- [WHAT TO WORK ON]
A. Going by the text on constructing a binary tree, explain in one or two sentences what findIndex() is for and in what case it returns -1.
B. Use the text on constructing a binary tree to answer these:
(i) Which two traversals are given in the problem statement?
(ii) What letter stands for the size of the inorder array?
(iii) Which function is used to create the tree?

- [DOCUMENT SEGMENT]

Here, we are going to see how we can construct a Binary Tree from Postorder and Inorder Traversal?
Submitted by Nikunj Nimesh, on February 19, 2020

Problem Statement:

Given the postorder and inorder traversals of a Binary Tree, using these traversals we have to create a binary tree.

Input:

Size of the postorder array N then add N more elements and store in the array, then enter the size of the inorder array M and add M more elements and store in the array.

Output:

Display the tree using the Display function.

Functions used in program:

  • findIndex(): function to find the index of a particular element in the array, if not found then return -1.
  • CreateTreefromPostIn(): function used to create tree using postOrder and inorder.
  • print(): function to display the tree.

- [SOURCE DATA]

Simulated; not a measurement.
{"formula": "Nd3BiO4Cl4", "space_group": "Pmm2", "property": "refractive index and optical absorption", "method": {"name": "r²SCAN by independent particles, moved to HSE06's gap, without excitons, local fields, phonons or spin–orbit coupling", "program": "our DFT code", "known_error": "We have no test with 4f electrons held in the core, and in our tests on 54 other crystals with direct gaps over 1.2 eV, it missed the refractive index measured below the gap by 3% on average."}, "notes": ["If p, d or f levels of Bi form a band edge, spin–orbit coupling mixes them, which can shrink the spread between polarisations. The 4f electrons of Nd are held in the core, so every transition from or to them is missing, and the real crystal can absorb light below these onsets.", "The onsets share the error of HSE06's gap. In our tests on 56 compounds of Tl, Pb or Bi, HSE06 without spin–orbit coupling missed the measured gap by 0.5 eV on average, and was usually too wide.", "Coordinates of k are in the reciprocal axes of the conventional cell.", "The remaining notes are on the crystal's structure and ground state.", "Nd is calculated as trivalent, with its 4f electrons held in the core, so their moment and levels are left out. Its PAW file is pslibrary's, regenerated with an added f projector that was set by agreement with VASP.", "The gap in r²SCAN is usually too narrow, but the 4f levels that are left out, above all Pr's and Tb's, can really lie inside a wide gap, and make the real one narrower still.", "With spin–orbit coupling a gap in r²SCAN is usually too narrow, so it needn't be nearer the real one than the gap without.", "The ground state's values with spin–orbit coupling are our DFT code's without it, plus the changes that VASP finds in r²SCAN, since our DFT code can't add it with our PAW files that hold 4f electrons in the core."], "caution": "Some of these results are doubtful; see the notes after them.", "structure": {"cell": {"a": 4.001, "b": 8.002, "c": 7.017}, "sites": [["Nd", "1a", 0, 0, 0], ["Nd", "2h", 0.5, 0.2477, 0.3569], ["Bi", "1b", 0, 0.5, 0.022], ["O", "1c", 0.5, 0, 0.1794], ["O", "1d", 0.5, 0.5, 0.1768], ["O", "2g", 0, 0.2565, 0.1778], ["Cl", "1a", 0, 0, 0.5328], ["Cl", "1b", 0, 0.5, 0.533], ["Cl", "2h", 0.5, 0.2335, 0.8022]], "relaxed_in": "r²SCAN", "starting_structure": "a calculated one, made by putting other elements into a structure from the Materials Project or the Crystallography Open Database and relaxing it with the learned potential PET-OMat"}, "values": {"refractive_index_at_long_wavelengths": 2.06, "electronic_permittivity": 4.25, "refractive_index_at_589_nm": 2.11, "refractive_index_at_589_nm_by_polarisation": {"along a": 2.13, "along b": 2.13, "along c": 2.07}, "birefringence_at_long_wavelengths": 0.056, "birefringence_at_589_nm": 0.058, "abbe_number": 34, "onset_of_direct_absorption_at_1_per_μm_eV": 5.03, "onset_above_band_gap_eV": 0.1, "onset_of_direct_absorption_at_10_per_μm_eV": 5.72, "direct_absorption_at_589_nm_per_μm": 0, "efficiency_of_an_ideal_solar_cell_0.5_μm_thick_by_direct_absorption_percent": 0.0}, "ground_state": {"method": "r²SCAN", "program": "our DFT code", "energy_above_hull_meV_per_atom": 0, "magnetic_order_without_4f_moments": "none"}, "notes_on_the_results": {"notes": ["Every transition is moved up by 0.70 eV, which makes the least direct gap 5.02 eV, as in HSE06. The band gap in HSE06 is 4.93 eV, and without phonons nothing is absorbed between the two.", "The transition across r²SCAN's least direct gap, at the zone-boundary point k = (0, 0.5, 0.5), is allowed: its Kane energy 2|p|²/m is 1.21 eV, as a mean over polarisations (0.00 along a, 0.00 along b and 3.6 along c).", "Some polarisation reaches 1 per μm at 5.02 eV, and at 5.41 eV all of them do, a spread of 0.39 eV. By axis, it is first reached at 5.36 eV along a, 5.41 eV along b and 5.02 eV along c.", "Up to 12 eV, the mean ε₂, smoothed by 0.1 eV, has a peak of 7.3 at 8.7 eV.", "Spin–orbit coupling, which is left out, narrows the least direct gap by an estimated 0.41 eV, and may move the onsets by as much.", "The remaining notes are on the crystal's structure and ground state.", "The ground state's band edges weren't searched for again with spin–orbit coupling, so its gap with that may be too wide."]}, "run_times": {"this_property": ["Our DFT code, HSE06 single point with band energies (12 atoms, 45 k-points, bands at 9 k-points): 2.9 min on 16 vCPUs (Intel Xeon).", "Our DFT code, r²SCAN single point with independent-particle optics (12 atoms, 72 k-points, 110 bands, k·p interpolation between the k-points): 1.8 min on 4 vCPUs (Intel Xeon).", "Our DFT code, r²SCAN single point with independent-particle optics (12 atoms, 72 k-points, 1 k-point for the optics, 40 empty bands): 37 s on 4 vCPUs (Intel Xeon).", "Together these used 56 vCPU-minutes."]}}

- [SOLUTIONS]
A. findIndex() finds the index of a particular element in the array. It returns -1 if the element is not found.

B.
(i) Postorder and inorder.
(ii) M
(iii) CreateTreefromPostIn()